■ Problem to work on: Report back the lines in this listing that carry the string "electronic".

■ Data supplied:
DFT results

Q: What does HSE06 give for a (010)-oriented WPt5 surface (Cmmm) (film 5.9 angstroms in thickness)?
A: The density of electronic states g(E) within roughly 0.2 eV on either side of the Fermi level is 0.849 states/eV per atom.

Task: estimate the PBEsol result for Sr2Pd4As3 (I-4m2) (remark: doubtful).
Answer: density of electronic states g(E) within roughly 0.2 eV on either side of the Fermi level 0.511 states/eV per atom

| crystal | space group | system | theory | remark | result | observed |
|---|---|---|---|---|---|---|
| columbite TiO2 | - | (100)-oriented surface, film 9.1 angstroms in thickness | PBE0 | - | CBM depth below vacuum 4.5 eV | TiO2 (phase not stated): electron affinity 3.9 eV |
| rhombohedral ZrTiPTe2 | R3m | - | DFT (LDA) | - | C33 58.44 GPa; C44 23.59 GPa; ν_VRH 0.239 | - |
| trigonal Cu8Ag4NiCo3 | P3m1 | - | DFT (r2SCAN) | - | mean atomic volume 13 Å3/atom | - |
| MgTaNbO6 | P-421m | (100) surface, 4.7 Å film | PET-OMAD-S (machine-learned potential) | - | E_surf 1.0 J/m2 | - |
| zinc-blende CdSe | F-43m | (110)-oriented surface, film 10.7 angstroms in thickness | PBE+D3(BJ) | - | CBM depth below vacuum 4.3 eV | CdSe (hexagonal, P63mc): electron affinity 4.95 eV |
| fluorite-type BaCl2 | - | (110)-oriented surface, film 12.9 angstroms in thickness | HSEsol | - | calculated E_g 5.9 eV | - |
| monoclinic Sn2HfSe6 | C2/m | neutral Se_i center, relative to the pure elements, supercell of 27 atoms | PET-MAD-S 1.6 (machine-learned potential) | doubtful: it includes the strain energy of another functional's geometry | formation energy E_f 1.7 eV | - |
| B2 RhY | Pm-3m | (110)-oriented surface, film 9.6 angstroms in thickness | DFT (PBEsol) | - | work function Φ 3.6 eV | - |
| 4H-SnS2 | - | 2D slab, layer count 1 | DFT (LDA) | - | CBM depth below vacuum 5.5 eV | SnS2 (P-3m1): electron affinity 4.16 eV (single crystal, 300 K, slight surface contamination, possible band bending, XPS and IPES) |
| face-centered cubic Ti | - | (110)-oriented surface, film 10.0 angstroms in thickness | rev-vdW-DF2 | - | calculated E_g 0.0 eV | bulk Ti (P63/mmc): band gap 0 eV (a metal, no gap) |
| monoclinic Ga2Sc4YN7 | Cm | - | DFT (PBEsol) | - | mean atomic volume 11 Å3/atom | - |
| tetragonal Fe2B | I4/mcm | - | MACE-MPA-0 (machine-learned potential) | - | mean atomic volume 9 Å3/atom | volume 9.24 Å³/atom (diffraction) |
| wurtzite InSb | - | (11-20)-oriented surface, film 4.7 angstroms in thickness | DFT (PBEsol) | doubtful: it includes the strain energy of another functional's geometry | E_surf 0.4 J/m2 | - |
| Mg10AlIn3 | Cm | - | PET-MAD-S 1.6 (machine-learned potential) | doubtful | excess enthalpy over a mechanical mixture of C2/m Mg5In2 and C2/m Mg5Al2 0.524 meV/atom | - |
| CdZnSSe | P3m1 | (11-20) surface, 8.2 Å film | revPBE | - | IP 5.9 eV | - |
| SrAl4 | I4/mmm | - | DFT (PBE) | doubtful: it includes the strain energy of another functional's geometry | E_f -0.3 eV/atom | - |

■ Written solution:
A: The density of electronic states g(E) within roughly 0.2 eV on either side of the Fermi level is 0.849 states/eV per atom.
Answer: density of electronic states g(E) within roughly 0.2 eV on either side of the Fermi level 0.511 states/eV per atom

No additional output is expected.